• **THE TASK**: Which book does the missing data lab name as the best missing data resource?

Lab 13: Missing Data

PSYC 7804 - Regression with Lab

Fabio Setti

Spring 2025

Today’s Packages and Data 🤗

Install Packages Code
install.packages("naniar")
install.packages("missMethods")
library(naniar)
library(missMethods)
library(tidyverse)
theme_set(theme_classic(base_size = 16, 
                        base_family = 'serif'))

The naniar package (Tierney et al., 2024) provides tools to summarize, visualize, and explore missingness in your data. Check out the packege’s website to find out more.

The missMethods package (Rockel, 2022) includes functions to create, handle, and evaluate missing data. In this lab I just use some functions from this package to simulate missing data.

Data

This data is taken from this website, which I talk about on the next slide.

dat <- rio::import("https://github.com/quinix45/PSYC-7804-Regression-Lab-Slides/raw/refs/heads/main/Slides%20Files/Data/employee.csv")

This is some fabricated data about 630 employees who filled out a work satisfaction survey at a company. The meaning of the individual variables is not super important.

We will also use lavaan to run regressions, so I load this function to have clearer summaries later:

source("https://github.com/quinix45/PSYC-7804-Regression-Lab-Slides/raw/refs/heads/main/Slides%20Files/Additional%20files/lavaan_summary_lab12.R")

For all your missing data needs

This lab is a very quick overview of some methods of dealing with missing data. More often than not, your missing data woes will be trickier than what I go over here.

As far as missing data resources go, I would say that Applied Missing Data Analysis (Enders, 2022) is the best resource at the time of making these slides.


I think the book is very approachable, and explains many of the concepts very clearly!


Additionally, there is a website that complements the book very nicely. You can also find the code for the examples from each chapter on the website.

• **INFORMATION SHOWN**:
Relaxed structures: AgCu3

Films of AgCu3 with (110) faces were cut to different thicknesses. Each has the bulk's composition, and bare surfaces. Indices refer to the conventional cell of the ordered crystal (P4/mmm). On the cubic axes of the simpler crystal in which Cu and Ag aren't told apart, (110) is of the type {100}. The in-plane lattice was held at the bulk's, and all atoms relaxed.

AgCu3 (P4/mmm), relaxed in r2SCAN:
{"group": "P4/mmm", "cell": {"a": 2.745, "c": 13.734}, "sites": [["Ag", "2h", 0.5, 0.5, 0.3617], ["Cu", "1a", 0, 0, 0], ["Cu", "1b", 0, 0, 0.5], ["Cu", "2g", 0, 0, 0.2232], ["Cu", "2h", 0.5, 0.5, 0.1116]]}

AgCu3 (P4/mmm), relaxed in PBEsol:
{"group": "P4/mmm", "cell": {"a": 2.718, "c": 13.759}, "sites": [["Ag", "2h", 0.5, 0.5, 0.3627], ["Cu", "1a", 0, 0, 0], ["Cu", "1b", 0, 0, 0.5], ["Cu", "2g", 0, 0, 0.2253], ["Cu", "2h", 0.5, 0.5, 0.1126]]}

The (110) surface of AgCu3 (P4/mmm), 3.8 Å film, relaxed in r2SCAN:
16
Lattice="13.7332 0 0 0 3.8826 0 0 0 14.907" pbc="T T F"
Ag 4.941 0 6.406
Ag 8.792 0 6.406
Cu 1.485 0 6.51
Cu 12.248 0 6.51
Cu 0 1.941 6.513
Cu 3.054 1.941 6.619
Cu 10.679 1.941 6.619
Cu 6.867 1.941 6.7
Cu 6.867 0 8.207
Cu 3.054 0 8.288
Cu 10.679 0 8.288
Cu 0 0 8.394
Cu 1.485 1.941 8.397
Cu 12.248 1.941 8.397
Ag 4.941 1.941 8.501
Ag 8.792 1.941 8.501

The (110) surface of AgCu3 (P4/mmm), 3.8 Å film, relaxed in PBEsol:
16
Lattice="13.7572 0 0 0 3.8435 0 0 0 14.907" pbc="T T F"
Ag 4.99 0 6.41
Ag 8.767 0 6.41
Cu 1.534 0 6.533
Cu 12.223 0 6.533
Cu 0 1.922 6.537
Cu 3.128 1.922 6.618
Cu 10.63 1.922 6.618
Cu 6.879 1.922 6.679
Cu 6.879 0 8.228
Cu 3.128 0 8.289
Cu 10.63 0 8.289
Cu 0 0 8.37
Cu 1.534 1.922 8.374
Cu 12.223 1.922 8.374
Ag 4.99 1.922 8.497
Ag 8.767 1.922 8.497

The (110) surface of AgCu3 (P4/mmm), 5.7 Å film, relaxed in r2SCAN:
24
Lattice="13.7332 0 0 0 3.8826 0 0 0 16.8139" pbc="T T F"
Ag 4.949 0 6.376
Ag 8.784 0 6.376
Cu 1.514 0 6.536
Cu 12.22 0 6.536
Cu 0 1.941 6.497
Cu 3.034 1.941 6.563
Cu 10.699 1.941 6.563
Cu 6.867 1.941 6.667
Cu 0 0 8.407
Cu 3.099 0 8.407
Cu 6.867 0 8.407
Cu 10.635 0 8.407
Cu 1.507 1.941 8.407
Ag 4.937 1.941 8.407
Ag 8.796 1.941 8.407
Cu 12.226 1.941 8.407
Cu 6.867 1.941 10.147
Cu 1.514 0 10.278
Cu 12.22 0 10.278
Cu 0 1.941 10.317
Cu 3.034 1.941 10.251
Cu 10.699 1.941 10.251
Ag 4.949 0 10.438
Ag 8.784 0 10.438

The (110) surface of AgCu3 (P4/mmm), 5.7 Å film, relaxed in PBEsol:
24
Lattice="13.7572 0 0 0 3.8435 0 0 0 16.8139" pbc="T T F"
Ag 4.998 0 6.389
Ag 8.759 0 6.389
Cu 1.563 0 6.583
Cu 12.194 0 6.583
Cu 0 1.922 6.554
Cu 3.113 1.922 6.584
Cu 6.879 1.922 6.628
Cu 10.644 1.922 6.584
Cu 0 0 8.407
Cu 3.179 0 8.407
Cu 6.879 0 8.407
Cu 10.578 0 8.407
Cu 1.558 1.922 8.407
Ag 5.001 1.922 8.407
Ag 8.756 1.922 8.407
Cu 12.199 1.922 8.407
Cu 1.563 0 10.231
Cu 12.194 0 10.231
Cu 3.113 1.922 10.23
Cu 6.879 1.922 10.185
Cu 10.644 1.922 10.23
Cu 0 1.922 10.26
Ag 4.998 0 10.425
Ag 8.759 0 10.425

The (110) surface of AgCu3 (P4/mmm), 7.6 Å film, relaxed in r2SCAN:
32
Lattice="13.7332 0 0 0 3.8826 0 0 0 18.7209" pbc="T T F"
Ag 4.955 0 6.32
Ag 8.779 0 6.32
Cu 1.517 0 6.542
Cu 12.216 0 6.542
Cu 0 1.941 6.564
Cu 3.048 1.941 6.554
Cu 6.867 1.941 6.576
Cu 10.686 1.941 6.554
Cu 6.867 0 8.325
Cu 0 0 8.419
Cu 3.144 0 8.361
Cu 10.589 0 8.361
Cu 1.576 1.941 8.445
Ag 4.998 1.941 8.364
Ag 8.735 1.941 8.364
Cu 12.158 1.941 8.445
Cu 1.576 0 10.276
Cu 12.158 0 10.276
Cu 0 1.941 10.302
Ag 4.998 0 10.357
Ag 8.735 0 10.357
Cu 3.144 1.941 10.359
Cu 6.867 1.941 10.396
Cu 10.589 1.941 10.359
Cu 6.867 0 12.145
Cu 0 0 12.157
Cu 3.048 0 12.167
Cu 10.686 0 12.167
Cu 1.517 1.941 12.178
Cu 12.216 1.941 12.178
Ag 4.955 1.941 12.4
Ag 8.779 1.941 12.4

The (110) surface of AgCu3 (P4/mmm), 7.6 Å film, relaxed in PBEsol:
32
Lattice="13.7572 0 0 0 3.8435 0 0 0 18.7209" pbc="T T F"
Ag 4.979 0 6.349
Ag 8.778 0 6.349
Cu 1.541 0 6.578
Cu 12.216 0 6.578
Cu 0 1.922 6.596
Cu 3.09 1.922 6.579
Cu 6.879 1.922 6.578
Cu 10.667 1.922 6.579
Cu 6.879 0 8.336
Cu 0 0 8.431
Cu 3.183 0 8.377
Cu 10.574 0 8.377
Ag 5.028 1.922 8.372
Ag 8.73 1.922 8.372
Cu 1.595 1.922 8.45
Cu 12.162 1.922 8.45
Cu 1.595 0 10.271
Ag 5.028 0 10.349
Ag 8.73 0 10.349
Cu 12.162 0 10.271
Cu 0 1.922 10.29
Cu 3.183 1.922 10.344
Cu 10.574 1.922 10.344
Cu 6.879 1.922 10.385
Cu 0 0 12.125
Cu 3.09 0 12.142
Cu 6.879 0 12.143
Cu 10.667 0 12.142
Cu 1.541 1.922 12.143
Cu 12.216 1.922 12.143
Ag 4.979 1.922 12.372
Ag 8.778 1.922 12.372

The (110) surface of AgCu3 (P4/mmm), 9.5 Å film, relaxed in r2SCAN:
40
Lattice="13.7332 0 0 0 3.8826 0 0 0 20.6278" pbc="T T F"
Ag 4.929 0 6.25
Ag 8.804 0 6.25
Cu 6.867 1.941 6.449
Cu 1.501 0 6.622
Cu 12.233 0 6.622
Cu 0 1.941 6.64
Cu 3.035 1.941 6.551
Cu 10.699 1.941 6.551
Cu 6.867 0 8.181
Ag 5.033 1.941 8.289
Ag 8.701 1.941 8.289
Cu 3.194 0 8.359
Cu 10.539 0 8.359
Cu 0 0 8.517
Cu 1.604 1.941 8.475
Cu 12.129 1.941 8.475
Cu 1.668 0 10.314
Ag 5.099 0 10.314
Ag 8.634 0 10.314
Cu 12.065 0 10.314
Cu 0 1.941 10.314
Cu 3.236 1.941 10.314
Cu 6.867 1.941 10.314
Cu 10.497 1.941 10.314
Cu 0 0 12.111
Cu 1.604 1.941 12.153
Cu 12.129 1.941 12.153
Cu 3.194 0 12.269
Cu 10.539 0 12.269
Ag 5.033 1.941 12.338
Ag 8.701 1.941 12.338
Cu 6.867 0 12.447
Cu 1.501 0 14.006
Cu 12.233 0 14.006
Cu 0 1.941 13.987
Cu 3.035 1.941 14.076
Cu 10.699 1.941 14.076
Cu 6.867 1.941 14.179
Ag 4.929 0 14.378
Ag 8.804 0 14.378

The (110) surface of AgCu3 (P4/mmm), 9.5 Å film, relaxed in PBEsol:
40
Lattice="13.7572 0 0 0 3.8435 0 0 0 20.6278" pbc="T T F"
Ag 4.959 0 6.291
Ag 8.798 0 6.291
Cu 6.879 1.922 6.469
Cu 3.08 1.922 6.587
Cu 10.677 1.922 6.587
Cu 1.527 0 6.665
Cu 12.23 0 6.665
Cu 0 1.922 6.686
Cu 6.879 0 8.209
Ag 5.06 1.922 8.31
Ag 8.697 1.922 8.31
Cu 3.231 0 8.382
Cu 10.526 0 8.382
Cu 0 0 8.533
Cu 1.624 1.922 8.494
Cu 12.133 1.922 8.494
Cu 1.683 0 10.314
Ag 5.12 0 10.314
Ag 8.637 0 10.314
Cu 12.075 0 10.314
Cu 0 1.922 10.314
Cu 3.27 1.922 10.314
Cu 6.879 1.922 10.314
Cu 10.487 1.922 10.314
Cu 0 0 12.095
Cu 1.624 1.922 12.134
Cu 12.133 1.922 12.134
Cu 3.231 0 12.246
Cu 10.526 0 12.246
Ag 5.06 1.922 12.318
Ag 8.697 1.922 12.318
Cu 6.879 0 12.419
Cu 0 1.922 13.942
Cu 1.527 0 13.963
Cu 12.23 0 13.963
Cu 3.08 1.922 14.041
Cu 10.677 1.922 14.041
Cu 6.879 1.922 14.159
Ag 4.959 0 14.337
Ag 8.798 0 14.337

• **ANSWER TO THE EXERCISE**: Applied Missing Data Analysis (Enders, 2022).